So the first part is installation and configuration. The second part is the architecture of Cilium. Then it goes into network policy-- so how do you secure your network-- service mesh, network observability with Hubble and the service mesh, cluster mesh, a basic understanding of eBPF, things like BGP and external networking. So it covers a wide range of different topics on there.
ABDEL SGHIOUAR: Cool. It's worth mentioning that as of now that we're recording this, the exam is in beta. You have to sign up to get it. I replied to Chris, the CTO of the CNCF to say "I want to be in," and I guess there was a conversation going on in LinkedIn between yourself, myself, and then somebody also from Isovalent where we shared some resources around how to prepare for it, which we'll make sure to include in the show notes, right?
BILL MULLIGAN: Yep.
ABDEL SGHIOUAR: Anything else you want to mention about the certification? Is it worth people's time? Should people go look at it?

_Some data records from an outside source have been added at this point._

DFT results

Calculations on B2 MgAu [Pm-3m, No. 221] with PBEsol yield a bulk modulus of 94 GPa.
With HSE06@PBE, we obtain for the cristobalite-type GeO2 (001) surface [P41212, No. 92] (7.3 Å slab) an electron affinity of 5.62 eV.
Calculations on a sheet of 1T-SnSe2 [P-3m1, No. 164] (5L) with PBE+D3(BJ) yield a cleavage energy of 0.38 J/m².
With revTPSS, we obtain for a neutral Zr vacancy in a sheet of ZrNCl (24-atom cell, from the pure elements) (remark: doubtful: it includes the strain energy of another functional's geometry) a formation energy of 12.18 eV.
Calculations on the Ag2Cd (001) surface [Immm, No. 71] (13.5 Å slab) with PBE yield a density of states within about 0.2 eV of the Fermi level of 0.307 states/eV per atom.
Calculations on the InPbTe2 (110) surface [P4/mmm, No. 123] (12.6 Å slab) with LDA yield a work function of 4.58 eV.
Calculations on Ni2In3 [P-3m1, No. 164] with PBE yield a lattice constant a of 4.434 Å and a lattice constant c of 5.365 Å. Experimentally, it has a = 4.39, c = 5.3 Å (δ', D5_13).
With SevenNet-l3i5 (machine-learned potential), we obtain for the (001) surface of tetragonal WSi2 [I4/mmm] (11.7 Å film) a surface energy of 1.84 J/m².
With EAM (force field), we obtain for PdNi [R-3m, No. 166] a volume of 13.2 Å³ per atom.
With r²SCAN+D3(BJ), we obtain for a sheet of ordered WS0.5SeTe0.5 [Cm, No. 8] (2L) an electron effective mass of 0.43 electron masses.
Calculations on PtPdGe2 [Pmc21] with PET-OMat-S (machine-learned potential) yield a formation energy of -0.46 eV per atom.
Calculations on ordered Li3SbSe1.5S1.5 [P1, No. 1] with LAK (remark: doubtful: it includes the strain energy of another functional's geometry) yield a formation energy of -0.97 eV per atom.
With PBEsol, we obtain for ordered Sc0.5Al0.5BN2 [Pm, No. 6] a volume of 8.8 Å³ per atom.
With r2SCAN, we obtain for ScTaO4 [I41/a] a volume of 11.0 Å³ per atom.
With r2SCAN, we obtain for the ZrO2 (001) surface [Pnma, No. 62] (19.4 Å slab) a calculated smallest direct gap of 4.398 eV. Measurements on bulk ZrO2 (monoclinic, P21/c) find a smallest direct gap of 5.3 eV (electron energy loss spectroscopy).
Calculations on a (100) film of BiAs (approximately 11 Å thick, with P on the outermost As sites) with PBE yield a density of states within about 0.2 eV of the Fermi level of 0.169 states/eV per atom.
Calculations on CdSn2Cl6 [P-31m, No. 162] with PBEsol yield an elastic constant C33 of 44.12 GPa, an elastic constant C44 of 17.19 GPa, a Poisson's ratio (Hill average) of 0.390, a longitudinal speed of sound in a polycrystal of 3.667 km/s, a transverse speed of sound in a polycrystal of 1.556 km/s and an elastic Debye temperature of 173.5 K.
Calculations on the PdTeSe (001) surface [C2/m, No. 12] (11.5 Å slab) with PBE yield a density of states within about 0.2 eV of the Fermi level of 0.521 states/eV per atom.
Calculations on neutral Ge on the Si site (Ge_Si) (next to 4 C) in ordered Ge0.5SiSn0.5C [P3m1, No. 156] (24-atom supercell, elemental reference states) with r2SCAN yield a formation energy of 0.65 eV.
Calculations on Se replacing P (Se_P) (site 1 of 2) in Ga3PAs2 [P3m1, No. 156] (sublattice concentration 1/6) with r2SCAN yield a calculated widest gap near the Fermi level of 0.902 eV and a calculated gap between filled and empty levels of 0.000 eV.
Calculations on Si replacing P (Si_P) (site 2 of 4) in Al6P4AsSb [Cm, No. 8] (sublattice concentration 1/12) with PBEsol yield a lattice constant a of 14.86 Å, a lattice constant b of 3.927 Å, a lattice constant c of 9.522 Å, a mean distance from the doped site to its 4 nearest neighbours of 2.409 Å and a change in volume per atom of 0.450 %.
Calculations on the PtPdSi2 (010) surface [P21/m, No. 11] (7.1 Å slab) with rev-vdW-DF2 (remark: doubtful: it includes the strain energy of another functional's geometry) yield a surface energy of 1.74 J/m².
Calculations on the Sr2FeH6 (111) surface [Fm-3m, No. 225] (4.3 Å slab) with PBE (remark: doubtful) yield an electron affinity of 1.24 eV.
With PBE, we obtain for the fcc Ca (110) surface [Fm-3m, No. 225] (7.8 Å slab) a work function of 2.76 eV. Experiment gives Ca (Fm-3m) a work function of 2.9 eV (approximate).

BILL MULLIGAN: Yeah, it was done by a lot of people across the community, so lots of great questions. I know there's a lot of experts on that. I think a lot of it was driven by my colleague, Nico, and he does a lot of great content around Cilium. Shadrach on my team also came up with a CCA study guide that you can find on GitHub, so I'd recommend checking that out. I'm sure it'll be in the show notes.
And if you want to catch them all for, I guess, certs around Cilium, I'd also recommend going to the Isovalent website. We actually have a lot of labs-- and these are hands-on demo environments-- going through, essentially, all the different features about Cilium. And people really like love them, and a lot of people are trying to collect them all. And my colleague, Raphael, also created a whole world of Cilium thing that will take you to the different parts of the project. And you can do labs, and track your progress, kind of going through the whole world of Cilium. So there's a lot of cool resources to check out if you want to learn more about the project after this podcast.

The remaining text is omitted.